3D braided carbon fiber composite shafts hold significant promise for replacing traditional metal or polymer shafts, attributed to their high specific strength and excellent damage tolerance. This study delved into the torsional fatigue damage mechanism of 3D braided carbon fiber composite shafts and developed a life prediction model. The composite shafts were fabricated using 3D four directional braiding and vacuum assisted resin molding techniques. By conducting torsional fatigue tests in conjunction with 3D DIC (3D Digital Image Correlation), CT (Computed Tomography), and in-situ damage monitoring methods, the strain and damage evolution data throughout the fatigue process were acquired. The research results show that the braided structure gives rise to a periodic grid like strain distribution, and the high strain regions are associated with the locations of the braiding nodes.

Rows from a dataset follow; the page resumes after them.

Simulation summary

At the r2SCAN level, CaCrCoC2 in I-4m2 (spins 120° spiral) (remark: doubtful) shows a cell volume per atom of 12.3 Å³/atom.

According to vdW-DF, AuGe2Pd8 in C2/m has a density of electronic states g(E) within roughly 0.4 eV on either side of the Fermi level of 0.443 states/eV per atom.

According to r2SCAN, Be2F5K in C2 (-1% uniaxial strain along [001]) has an elastic strain energy of 0.272 meV/atom and a longitudinal stress in uniaxial tension (+) or compression (−) of -0.244 GPa.

According to LDA, Cl4K2Ni in I4/mmm has a net spin moment of 0.07 μB per atom.

According to HSE06, B2 GaRu in Pm-3m has a density of electronic states g(E) within roughly 0.2 eV on either side of the Fermi level of 0.534 states/eV per atom and an average v_F of 8.160 10⁵ m/s.

According to rev-vdW-DF2, AuCl3 in P21/c (-1% biaxial strain in the (001) plane) has a calculated smallest direct gap of 1.107 eV.

According to HSEsol, B3InNP3 in Pm (at 12 GPa) has a calculated band-gap energy of 0.00 eV.

According to MS-PBEl, Bi2NbSi2Zr in P4mm has a formation energy per atom of -0.31 eV/atom.

Experiment gives unstrained SSn (orthorhombic puckered-layer (Pmcn), Pnma) a smallest direct gap of 1.28 eV (300 K, polarized reflection/transmission). At the SCAN level, β-SSn (+1.6% uniaxial strain along [010], other dimensions held) (remark: doubtful: the k-points may have missed a band edge, or a crossing of bands) shows a calculated smallest direct gap of 0.958 eV.

Measurements on Al2Se4Zn (I-4) find a band gap of 3.52 eV (13 K, optical energy gap). According to vdW-DF3-opt2, Al2Se4Zn in R3m has a calculated band-gap energy of 0.00 eV.

According to Stillinger-Weber (force field), SSe2TeZn4 in P1 has a G_H of 33.74 GPa, a Young's modulus (Voigt–Reuss–Hill average) of 88.62 GPa, a highest phonon frequency at q = 0 for the cell used in the calculation of 423.0 1/cm, a total energy with respect to the Pm configuration with 62% unlike-atom pairs of -4.719 meV/atom, a Poisson's ratio (Voigt–Reuss–Hill average) of 0.313 and a longitudinal wave speed c_L in a polycrystal of 4.932 km s⁻¹.

According to PBEsol, CoTe4Ti2 in C2/m has a density of electronic states g(E) within roughly 0.2 eV on either side of the Fermi level of 0.712 states/eV per atom, a G_H of 49.11 GPa, a Young's modulus (Voigt–Reuss–Hill average) of 122.8 GPa, a Poisson's ratio (Voigt–Reuss–Hill average) of 0.250, a longitudinal wave speed c_L in a polycrystal of 4.454 km s⁻¹ and a S-wave velocity of the polycrystalline material of 2.571 km s⁻¹.

According to HSE06+D3, C6N6S3 in P21 (at 2 GPa) has a calculated smallest direct gap of 2.304 eV and a harmonic average of the effective mass of holes over crystal directions of 2.606 m0.

According to r2SCAN, Ag4Au5Cu in P2/m has a lattice parameter a of 7.090 Å, a lattice constant b of 2.903 Å, a unit cell dimension c of 8.398 Å, a calculated density of 14.58 g/cc, a mean nearest-neighbor separation of 2.778 Å and a lattice parameter β (conventional cell) of 102.8 °.

According to PBEsol, Ag2BaCu2EuGe4 in C222 (+1% uniaxial strain along [001]) has a longest Ge–X distance (X = first-shell neighbor) of 2.582 Å and a mean ε_trans of -0.315 %.

At the CHGNet 0.3.0 (machine-learned potential) level, PdNi2In in P4/mmm (+2% biaxial strain in the (001) plane) shows a cell volume per atom of 14.4 Å³/atom.

In experiments on unstrained CuGaS2 (I-42d), the volume is 18.75 Å³/atom (diffraction). According to r2SCAN, chalcopyrite CuGaS2 (-2% uniaxial strain along [110]) has a cell volume per atom of 18.4 Å³/atom.

According to HSE12s, C10H24Cu2N4O8 in P-1 (at 2 GPa) (remark: not the ground state) has a net spin moment of 0.04 μB per atom.

According to PET-OMat-S (machine-learned potential), Sc2MnS in Cmcm (remark: doubtful: it relaxed to a cell whose proportions differ from the given one's by over 8%) has a minimum optical phonon frequency ω_min at the Γ point (imaginary modes negative) of 92.09 1/cm.

At the SevenNet-0 (machine-learned potential) level, InLu3O6 in R-3 (remark: without LO-TO splitting) shows a highest-frequency Γ mode without LO–TO splitting of 600 1/cm.

According to PBEsol, At3Bi in R-3 (remark: doubtful: it includes the strain energy of another functional's geometry) has a formation energy per atom of -0.52 eV/atom.

According to WC, Hf2Si in I4/mcm (-3% uniaxial strain along [100]) has a density of electronic states g(E) within roughly 0.2 eV on either side of the Fermi level of 0.427 states/eV per atom.

According to HSE06, Ti3CrSe8 in P-3m1 has a net spin moment of 0.21 μB per atom.

At the PBEsol level, AsBeNa in P63/mmc (+2% biaxial strain in the (10-10) plane) shows an elastic strain energy of 4.247 meV/atom and an average in-plane stress (σ_xx + σ_yy)/2 (tensile > 0) of 2.030 GPa.

According to LDA, MnNi4PtRu2 in P4/mmm has a B_0 of 274 GPa.

According to HSEsol, La2GaAl2Sn in P-6m2 has a density of electronic states g(E) within roughly 0.2 eV on either side of the Fermi level of 0.342 states/eV per atom.

At the LDA level, C10H4N2S2 in P-1 (+1% biaxial strain in the (010) plane) shows an effective mass of electrons of 2.36 m0.

At the SG4 level, Ba2BrC2 in C2/c shows a calculated band-gap energy of 0.00 eV.

At the TM level, Mg8RhU2 in P4/mmm shows a density of electronic states g(E) within roughly 0.4 eV on either side of the Fermi level of 1.124 states/eV per atom, a spin polarization near the Fermi level of 31.07 % and a maximum local spin moment of 2.675 μB.

According to r2SCAN, Co3NiPt2 in P3m1 has a cell volume per atom of 12.6 Å³/atom.

At the PET-OMat-S (machine-learned potential) level, Ni3PdPt4 in I4/mmm (+0.5% biaxial strain in the (110) plane) shows an elastic strain energy of 0.716 meV/atom and an average in-plane stress (σ_xx + σ_yy)/2 (tensile > 0) of 1.629 GPa.

At the PBEsol level, beta-Si3N4 in P63/m (-2.4% uniaxial strain along [0001]) shows an elastic strain energy of 10.02 meV/atom and a longitudinal stress in uniaxial tension (+) or compression (−) of -12.67 GPa.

DFT results

Q: What does DFT-PBEsol give for In replacing Cu in chalcopyrite CuAlS2 [I-42d, tetragonal] (1/8 substitution)?
A: The calculated max. energy gap near E_F is 0.687 eV and the calculated electronic gap between occupied and empty levels is 0.687 eV.
As measured, undoped CuAlS2 (chalcopyrite, I-42d) has a band gap of 3.49 eV (direct).

Task: estimate the HISS result for SrAu2ZnSn(100) [I-4m2, tetragonal] (d_slab = 6.6 Å).
Answer: work function Φ 3.91 eV

Q: What does DFT-PBEsol give for MgRh2Ga4 [P42/mnm, tetragonal]?
A: The D(E) averaged from about 0.4 eV below to about 0.4 eV above E_F is 0.384 states/eV per atom.

Task: estimate the DFT-r2SCAN result for neutral antisite Te on the Bi sublattice in Pt2BiTe3 [P-3m1, trigonal] (36-atom cell, chemical potentials of the pure elements).
Answer: energy of formation -0.35 eV

Q: What does DFT-HSE06 give for Pt replacing Pd (site 2 of 3) in Ba2Pd4ZnAs3 [P-4m2, tetragonal] (1/16 substitution) (remark: doubtful: the cells may differ in a second way, such as a distortion that only some of them made, so their differences needn't come from the stated change)?
A: The D(E) averaged from about 0.4 eV below to about 0.4 eV above E_F is 0.368 states/eV per atom.

Q: What does r2SCAN+D3(BJ) give for Zr3PTe14 [P1, triclinic] (pair in the close arrangement) (remark: doubtful: the cells may differ in a second way, such as a distortion that only some of them made, so their differences needn't come from the stated change)?
A: The pair binding energy (negative = bound) is -0.367 eV.

Q: What does BEEF-vdW give for Co21B6Sn2 [Fm-3m] (remark: doubtful: it includes the strain energy of another functional's geometry)?
A: The E_f is -0.13 eV/atom.

Task: estimate the rVV10 result for vanadium replacing Ta (site 2 of 2) in HfZrTa2Se8 [Cm, monoclinic] (1/4 substitution).
Answer: substitution energy E_sub 0.18 eV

The stiffness degradation occurs in three phases: stable, linear, and accelerating. The damage commences from the fiber bundles on the specimen surface and undergoes an evolution process involving matrix fiber debonding, fiber buckling, and fiber fracture. The debonding cracks within the fiber bundle are the form of damage initiation. Fiber buckling has been proven to be a sign of rapid stiffness degradation. Through the bearing and damage analysis of fiber bundles, an energy based fatigue life prediction model was successfully applied. This model incorporates the stress and strain characteristics on critical fracture surfaces involving fiber resin debonding and fiber buckling fracture as core parameters. Experimental validation confirmed the accuracy of the model in predicting fatigue life under different braiding angles and various loading conditions.